The Waltzing Matilda

January 20, 1943

As everyone welcomes 2020, many often remember the past to see how far life has evolved. Thus, for the first article of the New Year, I thought it best to discuss the history of the brave men that served in the 90th Bombardment Group during World War II. The bombardiers of “The Best Damned Heavy Bomb Group in the World” remind us of the price some pay so that others may examine the past to create a better future.

On January 20, 1943, First Lieutenant James A. McMurria and the crew of the Waltzing Matilda (B-24 Liberator) conducted a reconnaissance mission over the north coast of Papua New Guinea. As McMurria reduced the plane’s altitude to get a better view of Wewak harbor, the men from the 321st Bombardment Squadron spotted twenty-seven Japanese Zeros, two naval transports, and three destroyers. After reporting the intelligence, all radio signals from the Waltzing Matilda ceased. Many assumed the worst—that the Japanese shot down the B-24 after its crew discovered their location. Nevertheless, personnel from the 319th, 321st, and 400th Bombardment Squadrons conducted multiple search and rescue missions. While the volunteers downed over twelve enemy fighter aircraft during their searches, none of the crews located the missing Liberator. 

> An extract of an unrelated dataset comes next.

{"compound": "Si-N bond breaking by H2O (H3PO4-assisted, aqueous, Si3N4 cluster model Si(OH)3-NHSi(OH)3)", "system": "3 additional explicit water molecules, 1 M etchant, associative mechanism", "method": "LC-ωPBE-D3(BJ)/SMD//B3LYP-D4", "remark": "this method missed its lab check; ωB97M-V's Si-N barriers are far below those from measured etch rates", "ΔG‡ at 25 °C (maximum rise in G from the reactants or any prior minimum) [kJ mol⁻¹]": 46.8, "log10 of the Eyring rate constant per bond (s⁻¹) at 25 °C and 1 M etchant": 4.6}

Unknown to the rest of the 90th Bombardment Group, McMurria and eight other crew members survived a one hour dog fight against twenty-seven Japanese Zeros before the Waltzing Matilda crashed into the water near Wewak. After floating ashore, the stranded Airmen sought refuge with a group of natives. For more than a month, the crew traversed the outlying islands in their endeavor to make it to mainland Papua New Guinea. Ultimately, a group of Japanese soldiers captured the men shortly after they landed ashore the Sepik River.

Lt. McMurria’s account of the affair provides vivid details about the life of a Japanese Prisoner of War during World War II. Once the Japanese soldiers captured the men, “they were hung on bamboo poles . . . and hauled back to the . . . canoe. . . . Taken to Wewak, the fliers were interned in a well-like hole, where food and water was periodically lowered to them in a bucket.” After being tortured for ten days in Wewak, the soldiers transported the airmen to the Tunnel Hill Prison Camp in Rabaul, where the Waltzing Matilda crew joined seventy other American and Australian prisoners. In Rabaul, POWs “were placed in . . . 10 x 14 foot downtown cell[s]” with thirteen other men. The Japanese subjected the prisoners to a variety of torments, ranging from “water treatment” to “human guinea pigs.” Of the seventy prisoners present at the Tunnel Hill Prison Camp in June 1943 when McMurria and his crew arrived, only six survived their time as Prisoners of War.

After losing forty-three percent of his body weight and experiencing the cruelest atrocities imaginable, the Japanese released the ninety-three pound Lieutenant in September 1945. Despite being surrounded by constant death, he remained resilient throughout his imprisonment. As he watched American B-24 Liberators, A-20 Havocs, and P-38 Lightnings fly over Rabaul, he constantly reminded the prison guards that his countrymen were coming to not only save him, but to also end the war. Undoubtedly, his story provides a glimpse into the history of the 90th Bombardment Group, World War II and the legacy that the Airmen at the 90th Missile Wing continue to uphold today. 

(This story is a result of Lt. McMurria’s first-hand account of his time at the Tunnel Hill Prison Camp, as well as research conducted by John S. Alcorn, which is thoroughly detailed in his book The Jolly Rogers: History of the 90th Bomb Group During World War II.)